Thursday was an interesting day. We had a meeting with the Director of the Yunus Center, the branch of Grameen that deals with the social business agenda. And I was very happy to find out that it operates on a very different wavelength than the International Program. It much more closely resembles a western organization (it’s air-conditioned and every desk has a trash bin), and even has work for its interns to do. It gives me some hope that I may be able to learn something about social business while I’m here. I went back on Sunday to discuss the opportunity to work with them directly and am excited to say that I am officially starting my internship there in 45 minutes.
But back to Thursday….
During our meeting, the Director brought up an interesting point. Although the Grameen model of microcredit has been replicated all around the world, the ownership model (Grameen is 95% owned by its borrowers) has never once been replicated. Fortunately, our next meeting was with the Director of Grameen Trust, the branch responsible for spreading the model around the world. I asked him why, and his answer was sensible, if not satisfying. He said it simply takes time – it even took Grameen six years. Legal structures need to be developed, etc. Though, he said he is confident the ownership model will be replicated eventually.
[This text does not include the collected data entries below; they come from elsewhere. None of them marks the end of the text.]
Calculated properties

Calculations on Fe6 Ga6 Zr1 (Immm, No. 71) with GGA-PBEsol yield an average current spin polarisation with electron–phonon scattering alone of 25 %, a largest phonon-limited transport spin polarisation along any direction of 52 %, a magnitude of the mean phonon-limited current spin polarization of 25 % and an electrical resistivity due to phonon scattering at 300 K along the least resistive direction of 20.83 micro-ohm cm. Calculations on wurtzite-stannite Cu2ZnSnS4 (temperature: 300) with Boltzmann equation in PET-MAD, on a structure that the potential relaxed and DFT didn't yield an average κL at 300 K (MLIP, BTE) of 7.34 W/m·K, a highest principal lattice thermal conductivity at 300 K from the Peierls–Boltzmann equation with a machine-learned force field of 7.38 W/m·K, a lowest directional lattice thermal conductivity at 300 K from the Boltzmann transport equation with a machine-learning interatomic potential of 7.31 W/m·K, a ratio of maximum to minimum directional lattice thermal conductivity at 300 K from the Boltzmann transport equation with a machine learning interatomic potential of 1.01, an average lattice thermal conductivity without isotope scattering at 300 K from the Boltzmann transport equation with a machine-learned interatomic potential of 7.43 W/m·K and an average phonon linewidth as a percentage of frequency at 300 K from a BTE calculation with a machine learning potential (MLP) of 2.40 %. When Cu2ZnSnS4 (I-4) is measured, the thermal conductivity is 4.72 W/(m K) (300 K). With DD-RSH-CAM with spin-orbit coupling, we obtain for zinc-blende ZnSe a calculated bandgap difference (lowest direct − fundamental, DD-RSH-CAM) of 0.00 eV. Calculations on Rh1 Si2 (Fm-3m, No. 225) with isotropic Eliashberg theory in r2SCAN yield a Tc (isotropic Migdal–Eliashberg) of 6.8 K. With Boltzmann equation in r2SCAN+U, we obtain for Cr1 O7 P2 (P21, No. 4) an off-diagonal share of the phonon thermal conductivity at 300 K in an r2SCAN+U BTE calculation of 8.34 % and a mode-averaged phonon linewidth normalized by frequency at 300 K in r2SCAN with a Hubbard U correction of 1.6 %. With r²SCAN, we obtain for Ca4Ru6O19 (I23) a net magnetization of 0.00 μ_B/atom. With r2SCAN+rVV10, we obtain for KIn2Sb2 (C2/m) a calculated band gap of 0.00 eV. Calculations on Cu2BeSnTe4 (I-4) with r2SCAN+rVV10 yield a calculated band gap of 0.26 eV. Calculations on Co1 In8 Tm2 (P4/mmm, No. 123) with GGA-PBEsol (remark: 4f moments left out) yield a net magnetization of 0.00 μ_B/atom. With r2SCANh, we obtain for Li2 O4 Te1 (P4122, No. 91) a high-frequency dielectric constant of 3.04, a frequency of the lowest Γ-point optical mode of 98 cm^-1 and a highest Γ-point phonon frequency including LO–TO splitting of 840 cm^-1. With Boltzmann equation in r2SCAN, we obtain for Li3LuO3 (R-3) (temperature: 600) an average phonon broadening relative to mode frequency at 600 K from the BTE with the r2SCAN functional of 8.63 %. Calculations on Mg3 O8 V2 (Cmce, No. 64) (temperature: 300, mass of: Mg, mass: 137.0) with Boltzmann equation in r2SCAN+U+rVV10, with Mg's mass set to 137 yield an off-diagonal fraction of the phonon thermal conductivity at 300 K in an r2SCAN+U BTE calculation with the mass of one atomic species changed of 4.52 %, a ratio of four-phonon to total scattering for heat-transporting modes at T = 300 K in an r2SCAN+U BTE calculation with the mass of one atomic species altered of 4.2 %, a phonon MFP at 50% κL accumulation at 300 K from the r2SCAN+U BTE with the atomic mass of one element modified of 93.9 nm, an a-axis lattice thermal conductivity at 300 K (BTE, r2SCAN+U, atomic mass of one element modified) of 6.82 W/m·K, a b-axis lattice thermal conductivity κl at T = 300 K from Boltzmann transport theory in r2SCAN+U, with one element assigned a different mass of 6.02 W/m·K and a κL along c at 300 K (r2SCAN+U BTE, modified mass for one element) of 7.10 W/m·K.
Computed values

Formula; Case; Method; Remark; Substitution energy [eV]
cubic silicon diarsenide; Te_As center, substitution level 1/16; r2SCAN; doubtful: it includes the strain energy of another functional's geometry; 0.80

Computed values

crystal  symmetry  case  experimental value  theory  remark  bulk modulus [GPa]
antiperovskite Sr3SnO  Pm-3m, #221  -  -  optB88-vdW  -  50
SnS2  R-3m, #166  at the lattice parameters of SnSe2  SnS2 (berndtite, P-3m1): bulk modulus = 29 GPa (single crystal, linear P-V fit to 5 GPa, static compression)  rev-vdW-DF2  -  12
Sc4FePd2Zn  R-3m, #166  -  -  PET-OMat-S (machine-learned potential)  -  91
Ta3Ru  Pm-3n, #223  -  -  r²SCAN  -  244
Zr3Se2Te4  P-3m1, #164  -  -  HSE06+D3(BJ)  -  38
GeSi8C3  P3m1, #156  -  -  PET-OMAD-S (machine-learned potential)  -  113
Nb2InO6  C2/m  -  -  SevenNet-0 (machine-learned potential)  -  53
MnFe11Ag4Pd2Ni2  I4mm  -  -  PET-OMat-S (machine-learned potential)  -  101
Ti2Pt6B  Fm-3m  -  -  MACE-MPA-0 (machine-learned potential)  -  209
Ir7Mn2  P-31m  -  -  PET-OMat-S (machine-learned potential)  not the ground state  230
Np2Pt2Sn  P4/mbm, #127  -  -  MACE-MPA-0 (machine-learned potential)  -  108
MnCo3Fe2Ni2  P-4m2, #115  -  -  PET-OMat-S (machine-learned potential)  not the ground state  140
ZrTaN2  Pmma, #51  -  -  PET-OMAD-S (machine-learned potential)  -  274
PuAs  Fm-3m, #225  -  bulk modulus = 69 GPa  MACE-MPA-0 (machine-learned potential)  -  72
Au7Al  P-1  -  -  PET-MAD-S 1.6 (machine-learned potential)  doubtful  111
TbPdAl5  P4/mmm, #123  -  -  PBEsol  -  95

orthorhombic Nb2TaW3 (Cmm2, #35) by r²SCAN => electron-phonon coupling strength λ 0.615, electron MFP at 300 K 7.464 nm
orthorhombic Ca2IrSi (Amm2, #38) by r²SCAN => electron-phonon coupling strength λ 0.344, electron MFP at 300 K 8.238 nm
orthorhombic Ni2PtTi (Cmcm, #63) by GGA-PBEsol (remark: doubtful) => electron-phonon coupling strength λ 0.166, electron MFP at 300 K 46.67 nm
orthorhombic NiSbTe (Pmn21, #31) by r²SCAN => electron-phonon coupling strength λ 0.319, electron MFP at 300 K 8.382 nm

Crystal & Symmetry & Case & Functional & Remark & Result \\
\hline
CdPO3 & R3 & +2.4% uniaxial strain along [0001] & DFT (PBEsol) & doubtful & electron effective mass 1.64 electron masses \\
GaAl2P3 (gallium aluminum phosphide) & I-4m2 & same cell size and shape as GaAl2As3 & DFT (PBEsol) & - & computed smallest direct gap 1.536 eV \\
ordered Hf0.5Zr0.5O2 & R-3m & - & MACE-MPA-0 (machine-learned potential) & - & volume 11.2 Å³ per atom \\
AgAsBr4 & C2/m & - & HSE06 hybrid DFT & - & computed smallest direct gap 2.143 eV \\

| Crystal | Symmetry | Method | Result |
|---|---|---|---|
| ZrSb | P213 | r2SCAN meta-GGA | mean atomic volume 22.8 Å^3/atom |
| Cu2Pd5Ti5 | C2/m | r2SCAN meta-GGA | ħω_p (intraband, unscreened) 2.68 eV; smallest eigenvalue of the unscreened plasma frequency tensor 1.54 eV; lowest volume plasmon energy Ep 11.70 eV; solar absorptivity of the opaque material 43 %; visible transmittance T_vis at a film thickness of 10 nm 22 %; spectral width of the indefinite-permittivity range 0.00 eV |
{"formula": "rhombohedral cadmium sulfide CdS(11-20) surface", "sg": "R3m, No. 160", "case": "10.3 Å film", "experimental value": "CdS (P63mc): electron affinity 4.5 eV (n-type)", "xc": "mBEEF", "CBM depth below vacuum [eV]": 4.18}
{"formula": "monoclinic rhodium tin telluride RhSnTe(110) surface", "sg": "P21/c, No. 14", "case": "8.8 Å film", "xc": "HSE06 hybrid DFT", "CBM depth below vacuum [eV]": 4.73}
{"formula": "monoclinic barium thorium silver selenide Ba2ThAg2Se5(010) surface", "sg": "C2/m, No. 12", "case": "4.3 Å film", "xc": "r2SCAN meta-GGA", "CBM depth below vacuum [eV]": 2.57}
{"formula": "monoclinic zirconium sulfide ZrS2(100) surface", "sg": "P21/m, No. 11", "case": "14.4 Å film", "xc": "EV93", "CBM depth below vacuum [eV]": 4.30}
{"formula": "AcOH", "sg": "F-43m", "case": "(110) surface, 6.2 Å film", "xc": "DFT (PBEsol)", "CBM depth below vacuum [eV]": 0.95}
{"formula": "GaBP2", "sg": "P3m1", "case": "(11-20) surface, 8.7 Å film", "xc": "HSE06 hybrid DFT", "CBM depth below vacuum [eV]": 4.04}
{"formula": "Rb2PdO2", "sg": "Immm", "case": "(010) surface, 12.3 Å film", "xc": "DFT (PBEsol)", "CBM depth below vacuum [eV]": 1.68}
{"formula": "Cd4HgSeTe4", "sg": "Cm", "case": "(010) surface, 9.1 Å film", "xc": "HISS", "CBM depth below vacuum [eV]": 3.78}
{"formula": "NaBaAgSnSe4", "sg": "I-4", "case": "(100) surface, 14.8 Å film", "xc": "r²SCAN+SOC", "CBM depth below vacuum [eV]": 4.06}
{"formula": "orthorhombic cesium rubidium magnesium bromide CsRb2MgBr5(100) surface", "sg": "Immm, No. 71", "case": "5.2 Å film", "xc": "HSE06 hybrid DFT", "CBM depth below vacuum [eV]": 1.40}
{"formula": "orthorhombic Al3PAs2(010) surface", "sg": "Cmc21, No. 36", "case": "10.3 Å film", "xc": "TPSS", "CBM depth below vacuum [eV]": 3.77}
{"formula": "monoclinic Ge2Si(100) surface", "sg": "C2, No. 5", "case": "8.3 Å film, hydrogen-capped", "xc": "WC", "CBM depth below vacuum [eV]": 3.50}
When La₂InO₂ [I4/mmm, No. 139] is calculated with DFT (r2SCAN), the Δa/a0 in percent at a ΔV/V0 of 1% is 0.26 and the axial strain εc (%) at a volume strain of 1% is 0.49.
We ran DFT (r2SCAN) on Zn₃CrN₄ [Pmn2₁, No. 31] and found that its vibrational Helmholtz energy A_vib at 50 K is 72 meV atom⁻¹, its vibrational Helmholtz energy A_vib at 100 K is 70 meV atom⁻¹, its vibrational Helmholtz energy A_vib at 200 K is 61 meV atom⁻¹, its vibrational Helmholtz energy A_vib at 298 K is 45 meV atom⁻¹, its vibrational Helmholtz energy A_vib at 600 K is -38 meV atom⁻¹ and its vibrational Helmholtz energy A_vib at 1000 K is -204 meV atom⁻¹.
We ran DFT (r2SCAN) on In₆IrO₁₂ [R-3, No. 148] (remark: without LO-TO splitting) and found that its top zone-centre optical mode is 730 1/cm.
When CsMoO₂(NO₃)₃ [C2, No. 5] is calculated with DFT (r2SCAN), the elastic stiffness constant C11 is 19.7 GPa, the elastic stiffness constant C12 is 6.8 GPa, the elastic stiffness constant C13 is 5.8 GPa, the elastic stiffness constant C22 is 16.0 GPa, the elastic stiffness constant C23 is 10.7 GPa and the elastic stiffness constant C33 is 23.9 GPa.
We ran r²SCAN+rVV10 on Ga₂I₃ [P2₁/c, No. 14] (remark: without LO-TO splitting) and found that its top zone-centre optical mode is 291 1/cm.
We ran DFT (r2SCAN) on BaSr₂In₆O₁₂ [P-6, No. 174] and found that its specific heat at constant volume at 298 K is 0.364 J/(g K).
We ran r²SCAN and HSE06 on Sc3CrS6 [R-3] and found that its highest polar LO phonon frequency is 409 1/cm.
We ran DFT (r2SCAN) on MnAlCr2Se6 [R3] (at 300 K) (remark: metallic, and in good metals electrons carry most of the heat; the lattice part leaves out scattering by electrons, so may be too high) and found that its lattice thermal conductivity along the a axis within a single 100 nm grain is 2.9 W/mK, its κL along b in a single 100 nm grain is 2.9 W/mK and its lattice thermal conductivity along the c axis within a single 100 nm grain is 3.6 W/mK.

1. (100) Zn$_{3}$O$_{2}$S surface (Imm2, No. 44), film 6.9 angstroms in thickness: PBE+D3+U valence band maximum below the vacuum level 6.2 eV
2. GaAl$_{4}$As$_{4}$Sb (Cm, No. 8), v$_\text{As}$ (q = 0) defect (site 4 of 4), 30-atom simulation cell, with respect to the elemental phases: PBE (remark: doubtful) defect formation enthalpy ΔH$_{f}$ 3.4 eV
3. NbWSe$_{4}$ (C2/m, No. 12), 2D slab, 1L nanosheet: r2SCAN+D3(BJ) work function φ 5.5 eV
4. γ-lithium aluminate: PBE volume 11 Å³/atom; vs measured: volume 10.43 Å³/atom (345 K, diffraction)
First-principles data

isolated system of one neutral cadmium atom and one neutral tin atom, lowest-energy electronic solution found, vs. two non-interacting atoms by scalar-relativistic ωB97M-V (remark: not checked against measurements) → interaction energy (2.4 Å apart) 0.031 eV, interaction energy (2.6 Å apart) -0.394 eV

Thursday night was also very interesting. I met up with Mehreen, who is another friend of a friend from the US here in Dhaka. She spent much of her life in the US, having recently moved back to Dhaka to pursue a career in fashion design and production. Meeting her and her friends exposed me to a whole new side of Dhaka – the playground of the elite youth. They are the cool kids in Dhaka. Beyond that I had some very interesting conversations. One of her friends owned a garment factory (which produces her stuff), so I asked him about the recent minimum wage hikes, and how they will affect him (I’ll cover those in another post).
On Friday, Mike and I decided to check out Old Dhaka again before he departed, so I called Jony to see if he wanted to join us. Luckily, he did. It’s very useful to have a tour guide as a friend, especially in a place like Old Dhaka. The muddy, congested streets of old Dhaka make walking around almost as dangerous as driving. Rickshaws, CNGs, and the occasional car rip their way through crowds of people, making the chances of getting hit by one or another near 100%. We also visited the Sadarghat again, and I took a quick picture with Jony for your viewing pleasure.
The rest of the weekend I spent working on the blog. Boom. Back up to date.
Note: I put up a total of 15 posts from my time in the village and a few new ones from the past week, so check them all out!
Note 2: Yes, the title is a play on Back to the Future.